But that gets us only so far. We prefer to think that even if we’d been fully paid-up members of the Nazi Party, we would have drawn the line at genocide. We’d all like to think we have strong enough consciences for that, but the account Browning gives in Ordinary Men, to give just one example, is disturbingly corrosive of that kind of optimism.
The men of Reserve Police Battalion 101 were middle-aged draftees considered too old for the German army, most of them raw recruits. On July 13, 1942, they were given the job of rounding up all the Jews in the small Polish town of Józefów. “The male Jews of working age were to be separated and taken to a work camp,” Browning writes. “The remaining Jews—the women, children, and elderly—were to be shot on the spot by the battalion.” Chapter 7 gives a detailed account of that day, taken from testimony of the men themselves some twenty years later. They had to march into the forest with their victims, one at a time, and shoot each one in the back of the head. The men did not enjoy their work, and in fact were badly traumatized by it. At first the reader feels reassured by this—but then we read on and find that the officers learned to prevent traumatization via division of labor. The job became a matter of ghetto clearing and deportation rather than one-on-one shooting; the actual killing was done at Treblinka. Problem solved. Browning sums it up chillingly:
In short, the psychological alleviation necessary to integrate Reserve Police Battalion 101 into the killing process was to be achieved through a twofold division of labor. The bulk of the killing was to be removed to the extermination camp, and the worst of the on-the-spot “dirty work” was to be assigned to the Trawnikis. This change would prove sufficient to allow the men of Reserve Police Battalion 101 to become accustomed to their participation in the Final Solution.
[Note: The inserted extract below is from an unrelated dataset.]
DFT (r2SCAN) predicts that orthorhombic Ca2 Cd1 F8 Sr1 (Pmmm, No. 47) has an average volume per atom of 14 Å³/atom. DFT (r2SCAN) predicts that Ti2VTe4 (Cm) has an average volume per atom of 25 Å³/atom. DFT (r2SCAN) gives tetragonal C1 Ni2 Ru1 Zn1 (P4/mmm, No. 123) an average volume per atom of 11 Å³/atom. DFT (r2SCAN) gives monoclinic Au1 Bi3 Pd6 (C2/m, No. 12) an average volume per atom of 20 Å³/atom.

When the time came to kill again, the policemen did not “go crazy.” Instead they became increasingly efficient and calloused executioners.
That’s what human beings do—we get used to things. We adapt. In general that’s a useful and morally neutral quality, but when what we have to get used to is a world of genocide, torture, or mass deportations, it can be a gently sloping road to doing things we could swear we would never do. The men of Reserve Police Battalion 101 went back to normal life after the war, as did millions of other Germans who had taken part in horrors.
A photo of Salah Abdeslam, the suspected organizer of the November 2015 Paris attacks, has been much in the news since his arrest on March 16. He has a rather sweet, soft-featured face, disturbingly so—we expect mass-murderers to look like mass-murderers. But they don’t always look the part, and they don’t always even talk or think or feel the part. Instead, they adjust to their role and get on with the job. It’s a job that most people can be made to do.